*TASK PROMPT*: Write out every date-and-time stamp that appears in the reader comments below.

*SOURCE EXTRACT*:
· · ·

July 5, 2011, 8:24 a.m.

What struck me about the first chart, GDP and Payroll, was the anemic GDP in the last decade.  With all of the tax cuts AND deficit spending, why didn’t we see better economic growth?

julius corazo

July 3, 2011, 11:34 a.m.

excellent analysis and very well thought out prognostications, these are dangerous economic times indeed, too many moving parts that have to move in concert and in harmony, otherwise, if we experience any shock in the next 6 months, then there will be more pain and dislocation going forward, for investors, businesses, consumers and governments, which will make the Greece unraveling look like a picnic…hope we avoid these economic pot holes going forward, most people are already too stressed out as it is
p.s. It’s nice to read a business newsletter that has a family bent to it, I like your choice of the name Abigail, my daughter’s name as well…you do have great looking kids…
Happy 4th of July to your family and friends and your American readers! we just celebrated our Canada Day…

julius corazo

July 3, 2011, 11:20 a.m.

· · ·

*ENTRIES PROVIDED*:

Sc₂Se₃ in R-3, No. 148 by r2SCAN -> me* 1.09 mₑ
RbCrTe₂ in C2/c, No. 15 by r2SCAN (remark: doubtful) -> me* 1.24 mₑ
Sn2BiNbO6 in R3, +3% uniaxial strain along [11-20] by HSE06 (remark: doubtful) -> me* 1.01 mₑ
C₁₀H₄N₂S₂ in P-1, No. 2, -0.5% equibiaxial strain in (010) by rVV10 (remark: doubtful) -> me* 2.02 mₑ
SrCaTi₄O₁₀ in P1, No. 1, -1% equibiaxial strain in (100) by r2SCAN (remark: doubtful) -> me* 1.24 mₑ
Kr in P6₃/mmc, No. 194, 0.5 GPa by rVV10 -> me* 0.41 mₑ [lab value: Kr (solid, Fm-3m) at ambient pressure: electron mass 0.5 m_e (from Wannier series of methyl iodide impurity, impurity absorption spectra)]
orthorhombic CsPbBr₃ in Pnma, No. 62, -1.5% equibiaxial strain in (010) by PBEsol -> me* 0.60 mₑ
Rb3K2LiBi2 in R-3m by HSE06 -> me* 0.11 mₑ
CuMnO₂ in P-1, No. 2, -2% equibiaxial strain in (001) by r2SCAN -> me* 0.97 mₑ
K₂PbHfSe₄ in P2/m, No. 10 by r2SCAN (remark: doubtful) -> me* 0.59 mₑ
C₃H₁₂GaN in R3m, No. 160, 6 GPa by rVV10 (remark: doubtful) -> me* 1.64 mₑ
PbSnS2 in Amm2, +1% biaxial strain in the (001) plane, other dimensions held by rVV10 -> me* 0.16 mₑ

· · ·

*ANSWER SPACE*:
July 5, 2011, 8:24 a.m.
July 3, 2011, 11:34 a.m.
July 3, 2011, 11:20 a.m.